What are fundamental accounting principles?

Principle’ is an overused term in accounting. It can refer to a norm or assumption that underlies the accrual basis of accounting. It’s also found in the phrase ‘generally accepted accounting ‘principles’ or GAAP. This is a US term. It refers to the set of accounting methods in general use in that country, including the accounting rules laid down by the US standard-setting body, the FASB.

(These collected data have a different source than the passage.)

compound & symmetry & system & theory & remark & result & measured \\
\hline
SrPbZrTiO$_{6}$ & P4mm & on the lattice of BaPbZrTiO6 & HSE06 & - & calculated minimum direct band gap 3.796 eV & - \\
CaMgGe & F$\bar{4}$3m & - & r²SCAN & - & directionally averaged hole effective mass (harmonic mean) 0.981 m_e; G$_{Hill}$ 30.98 GPa; Hill Young's modulus E$_{H}$ 75.51 GPa; c$_{11}$ 102.9 GPa; c$_{12}$ 15.66 GPa & - \\
ordered Ba$_{0.5}$Sr$_{0.5}$Ga$_{2}$ & Pmmm & - & PBEsol & doubtful: it includes the strain energy of another functional's geometry & formation enthalpy -0.49 eV per atom & - \\
CdGa$_{2}$HfO$_{6}$ & P$\bar{3}$m1 & - & PBE+D3(BJ) & doubtful & directionally averaged hole effective mass (harmonic mean) 2.104 m_e & - \\
ScInAl$_{2}$O$_{6}$ & R3 & - & PBEsol & - & mean atomic volume 10.3 A^3/atom & - \\
anatase-type zirconia & - & - & revPBE & doubtful: it includes the strain energy of another functional's geometry & energy difference ΔE with respect to the fluorite structure -112.9 meV per atom & - \\
ordered GaP$_{0.5}$As$_{0.5}$ & Pmn2$_{1}$ & +1% biaxial strain in the (001) plane & GFN1-xTB (tight binding) & - & mean atomic volume 23.4 A^3/atom & - \\
PtCu$_{2}$ & P$\bar{3}$m1 & - & PBE & - & lowest optical phonon frequency at Γ (imaginary shown as negative) 77.04 1/cm & - \\
Pb$_{3}$SnTi$_{2}$O$_{9}$ & P4/mmm & - & PBE & - & calculated minimum direct band gap 1.798 eV & - \\
HfTa$_{2}$Nb$_{2}$N$_{5}$ & I4/mmm & - & PET-OMAD-S (machine-learned potential) & - & lowest optical phonon frequency at Γ (imaginary shown as negative) 71.36 1/cm & - \\
HfMoCo$_{2}$Si$_{2}$ & Pmc2$_{1}$ & +1.5% biaxial strain in the (001) plane & PBEsol & - & electronic DOS in a window of about ±0.4 eV centered on the Fermi energy 0.615 states/eV per atom & - \\
1T-hafnium diselenide & - & +0.8% biaxial strain in the (0001) plane & PBE+D3(BJ) & without LO-TO splitting & ω$_{max}$(Γ) 215 1/cm & - \\
H$_{2}$ZnSO$_{5}$ & P$\bar{1}$ & -3.6% biaxial strain in the (100) plane, other dimensions held & mBJ & doubtful: the differences between the cells may be largely numerical noise or rounding & directionally averaged hole effective mass (harmonic mean) 2.148 m_e & - \\
lanthanum dihydride & Fm$\bar{3}$m & on the lattice of LuH2 & r²SCAN & - & lowest optical phonon frequency at Γ (imaginary shown as negative) 1223 1/cm & - \\
Ti3MoAl8 & Imm2 & -3% uniaxial strain along [100] & EAM (force field) & - & mean atomic volume 17.0 A^3/atom & - \\
InGaSb2 & Pmn21 & - & PBEsol & - & mean atomic volume 31.5 A^3/atom & - \\
rock salt tantalum carbide & Fm$\bar{3}$m & - & r2SCAN+rVV10 & - & electronic DOS in a window of about ±0.2 eV centered on the Fermi energy 0.298 states/eV per atom; mean Fermi speed 10.23 10⁵ m/s; isotropically averaged Drude plasma energy 8.451 eV; mean ρ$_{0}$ × λ over crystal directions 7.002 10⁻¹⁶ Ω m² & plasma energy 7.9 eV (fit to optical phase data) \\
H$_{2}$MnFeO$_{4}$ & Pmc2$_{1}$ & - & r²SCAN & - & distance from H to its farthest first-shell neighbor 0.994 Å & - \\
InAlP2 & P-4m2 & -1.5% biaxial strain in the (001) plane, other dimensions held & GFN1-xTB (tight binding) & - & strain energy per atom 5.384 meV per atom; mean in-plane normal stress in the tension-positive convention -2.514 GPa & - \\
HfSnO$_{4}$ & Cmmm & +1.6% biaxial strain in the (100) plane & LDA & - & calculated minimum direct band gap 2.328 eV & - \\
CoCu & R$\bar{3}$m & - & EAM (force field) & - & incompressibility 140 GPa & - \\
Cd$_{6}$SSe$_{5}$ & P3m1 & +1.12% shear strain between [0001] and [11-20] & PET-OMat-S+D3(BJ) (machine-learned potential) & - & strain energy per atom 0.130 meV per atom; shear stress component 0.137 GPa & - \\
c-hafnium oxide & - & at 4 GPa & PBE & - & mean atomic volume 10.7 A^3/atom & HfO2 (Fm-3m) at ambient pressure: volume 11.15 Å³/atom (diffraction) \\
Bi$_{2}$FeAlO$_{6}$ & R3 & - & PBEsol & - & mean atomic volume 11.7 A^3/atom & - \\
InGaY2N4 & P-42m & - & PBE & - & mean atomic volume 16.0 A^3/atom & - \\
SrCaTiO$_{4}$ & I4mm & -3% biaxial strain in the (001) plane & LDA & - & directionally averaged hole effective mass (harmonic mean) 1.361 m_e & - \\
TiCo$_{2}$Ta & P4/mmm & - & MACE-MPA-0 (machine-learned potential) & not the ground state & incompressibility 190 GPa & - \\
ordered BaZr$_{0.5}$Ti$_{0.5}$O$_{3}$ & P4/mmm & -1.5% biaxial strain in the (001) plane & PBEsol & doubtful & electron band mass 0.64 m_e & - \\
Rb$_{2}$Cs$_{2}$PBr & R$\bar{3}$m & - & LDA & - & incompressibility 11 GPa & - \\
ZrC & P63mc & -2% biaxial strain in the (0001) plane & PET-MAD-S 1.6 (machine-learned potential) & - & mean atomic volume 16.2 A^3/atom & unstrained ZrC (Fm-3m): volume 12.98 Å³/atom (298 K, diffraction) \\
Pb2CGe & P-4m2 & - & LDA & - & lowest optical phonon frequency at Γ (imaginary shown as negative) 40.80 1/cm & - \\
CoNi$_{3}$ & Cmmm & -2% biaxial strain in the (001) plane & MACE-MPA-0 (machine-learned potential) & - & strain energy per atom 12.13 meV per atom; mean in-plane normal stress in the tension-positive convention -9.070 GPa & - \\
Calculated properties

With PBEsol, we obtain for PtSeTe (P21/m) a shortest interatomic contact of 2.542 Å. Calculations on the point defect Sb(C) in AcCN2F (P21/m) (substitution level 1/6) with r2SCAN (remark: doubtful) yield a calculated largest energy gap near the Fermi level of 1.246 eV. Calculations on the neutral point defect He(i) in MnZrO3 (R3c) (simulation box of 40 atoms) with r2SCAN yield a total spin moment per cell of 0.000 Bohr magnetons and a maximum local spin moment of 4.467 Bohr magnetons. With optB88-vdW, we obtain for the point defect Ga(Ge) (site 7 of 9) in Sn2Ge9Si (P3m1) (substitution level 1/36) (remark: doubtful) a total spin moment per cell of 0.341 Bohr magnetons and a maximum local spin moment of 0.022 Bohr magnetons. Calculations on Ti2NbAl3(11-20) (P-3m1) (6.8 Å thick film) with BEEF-vdW yield an E_vac − EF of 4.51 eV. Calculations on the neutral point defect Ag(Sc) in Sc2AgGa (P4/mmm) (simulation box of 32 atoms) with r2SCAN yield an average nearest-neighbor outward relaxation at the defect site of -0.030 Å and a greatest distance moved by any host atom of 0.153 Å. With HSE06, we obtain for Cu2CdO4 (I41/a) a formation energy from the elements of -0.60 eV atom⁻¹. Calculations on ordered PbSe0.6Te0.4(010) (Immm) (12.5 Å thick film) with LDA yield an electron affinity of 3.95 eV. Calculations on Y2Cu8AlGa3 (P-4m2) with r2SCAN yield a R at 589 nm of 52.04 %, a real part of the complex refractive index at 589 nm of 3.312, a real part of the complex refractive index at 193 nm of 1.113 and a 193 nm extinction coefficient of 2.029. Calculations on Nb8Ni3Pt (C2/m) with PBEsol yield a polycrystalline longitudinal sound velocity of 5.470 km s⁻¹, a vt (polycrystal) of 2.653 km s⁻¹ and a θD from the mean sound velocity of 356.3 K. Calculations on Mg8C8GeN15 (R3m) (dopants close together) with r2SCAN yield a lattice parameter a of 13.47 Å, a c of 14.16 Å and a shortest Ge···Ge pair distance d_min of 3.737 Å. Calculations on the neutral point defect Na(Hf) in NaBiHf2O6 (C2/m) (simulation box of 30 atoms) with HSE06 yield a calculated largest energy gap near the Fermi level of 2.017 eV and a calculated electronic gap between occupied and empty levels of 0.000 eV. Calculations on Co3Ga(100) (I4/mmm) (3.6 Å thick film) with PBEsol yield a specific surface energy of 2.28 J/m^2. With mBEEF, we obtain for Au substituting for Mo (11-fold site) in Mo3Al8 (C2/m) (11.1% Au) an electronic DOS in a window of about ±0.4 eV centered on the Fermi energy of 0.265 states/eV per atom. Calculations on CuBiS2(11-20) (R-3m) (10.4 Å thick film) with WC (remark: doubtful: it includes the strain energy of another functional's geometry) yield a specific surface energy of 0.34 J/m^2. Calculations on the point defect Al(Sn) in fluorite-type PtSn2 (Fm-3m) (substitution level 1/16) with OFR2 yield an electronic DOS in a window of about ±0.4 eV centered on the Fermi energy of 0.337 states/eV per atom. With PBEsol, we obtain for Nb4VIr5 (P4/mmm) an electronic DOS in a window of about ±0.2 eV centered on the Fermi energy of 0.899 states/eV per atom, a G_Hill of 120.3 GPa, a VRH-averaged elastic modulus E of 316.3 GPa, an elastic constant C11 of 467.1 GPa, an elastic constant C12 of 150.3 GPa and an elastic constant C13 of 219.4 GPa. Calculations on the (001) surface of Co4InO8 (F-43m) (12.2 Å film) with PBEsol (remark: doubtful) yield a specific surface energy of 0.78 J/m^2. With BEEF-vdW, we obtain for Mg6PtGa2 (P-62m) a calculated band-gap energy of 0.00 eV. Calculations on the point defect Au(Cu) in stannite-type Cu2HgSiTe4 (substitution level 1/8) with GW (G0W0 from r²SCAN) yield a calculated largest energy gap near the Fermi level of 0.332 eV and a calculated electronic gap between occupied and empty levels of 0.332 eV. Calculations on the (11-20) surface of HfV3C4 (R-3m) (7.5 Å film) with BLYP (remark: doubtful: it includes the strain energy of another functional's geometry) yield a specific surface energy of 2.45 J/m^2. With HSE06+D3(BJ), we obtain for a neutral Cl vacancy in ThOHCl (R-3m) (32-atom cell) a calculated largest energy gap near the Fermi level of 3.783 eV, a calculated electronic gap between occupied and empty levels of 1.076 eV, a total spin moment per cell of 1 Bohr magnetons and a maximum local spin moment of 0.046 Bohr magnetons. Calculations on the point defect As(O) (site 1 of 2) in ramsdellite-type TiO2 (substitution level 1/16) with HSE06 yield a calculated largest energy gap near the Fermi level of 0.823 eV, a calculated electronic gap between occupied and empty levels of 0.627 eV, a total spin moment per cell of 1 Bohr magnetons and a maximum local spin moment of 0.428 Bohr magnetons. In the lab, undoped TiO2 (phase not stated) shows a band gap of 3.05 eV (above 800 K). Calculations on Hf3Te(100) (I-4) (11.1 Å thick film) with r2SCAN yield a specific surface energy of 1.65 J/m^2. With PBEsol, we obtain for the point defect Cd(Ga) in SrMgZnGa2 (I-4m2) (substitution level 1/10) a substitution energy of 0.54 eV. Calculations on the neutral point defect La(Ba) in Ba2LaTaO6 (R-3) (30 atoms per supercell, pure elements as reference) with MACE-MPA-0 (machine-learned potential) yield an E_f of -0.43 eV. Calculations on BaZrO3(11-20) (R-3c) (5.9 Å thick film) with r2SCAN yield a specific surface energy of 1.11 J/m^2. With rev-vdW-DF2, we obtain for HfTiSi (P4/nmm) (remark: doubtful: it includes the strain energy of another functional's geometry) a formation energy from the elements of -0.74 eV atom⁻¹. Calculations on a thin film exposing the (010) face of La3Au2As4 (thickness: approx. 8 Å, indexing: ordered cell, substitution: Sb for outermost As) with HSE06 yield a calculated band-gap energy of 0.00 eV. Calculations on the point defect As(Se) in Zn4S2SeTe (I-4) (substitution level 1/5) with PET-OMat-S+D3(BJ) (machine-learned potential) yield a substitution energy of 1.61 eV. With HSE06, we obtain for BaMg2Au2 (I4/mmm) an electronic DOS in a window of about ±0.4 eV centered on the Fermi energy of 0.433 states/eV per atom. Calculations on the point defect Ca(Sr) (5-fold site) in Sr5InGa5 (P-6m2) (substitution level 1/15) with HSE06 yield a substitution energy of -0.09 eV.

The accounting policies a firm follows rest on certain fundamental principles. They are:

The going concern assumption

The financial statements are prepared – and assets and liabilities are valued – on the assumption that the company is able to continue trading for the foreseeable future. This means that it is expected to recover its investment in fixed assets through normal operations and sell its inventory in the same way.

Consistency

The company applies the accounting policies it has adopted on a consistent basis. Like transactions and events are accounted for in the same way from one period to the next. This increases users’ confidence in a firm’s accounts and allows them to make inter period comparisons.

Prudence

The financial statements are prepared on a prudent basis. More specifically, profits are only recognised in the income statement when they are ‘realised’ or ‘realisable’, that is when cash or claims to cash are received. In addition, prudence requires liabilities and potential losses to be provided for as soon as they arise.

The accruals concept

A company recognises revenues and expenses in the period they occur. This may not coincide with the date of cash receipt or payment. The ‘matching principle’ is an illustration of the accruals concept at work: the expense of a sale (cost of goods sold) is recognised in the same period as the revenue from it. Note that if prudence and the accruals
concept conflict, prudence usually takes precedence.

How did these principles arise? Although they are set down in commercial and tax codes in many countries, their origins are found in long-accepted business practice. Consider the timing of revenue recognition under accrual accounting. The practice of recognising revenue at the time of delivery – the dominant practice in the case of goods – took hold for legal and practical reasons. Legal title is usually transferred when the buyer receives the goods. In addition, shipment prompts changes to the seller’s books: a shipping note and invoice are issued and the inventory records are adjusted, too. To recognise sales revenue at that time minimises the number of entries the seller must make to its records.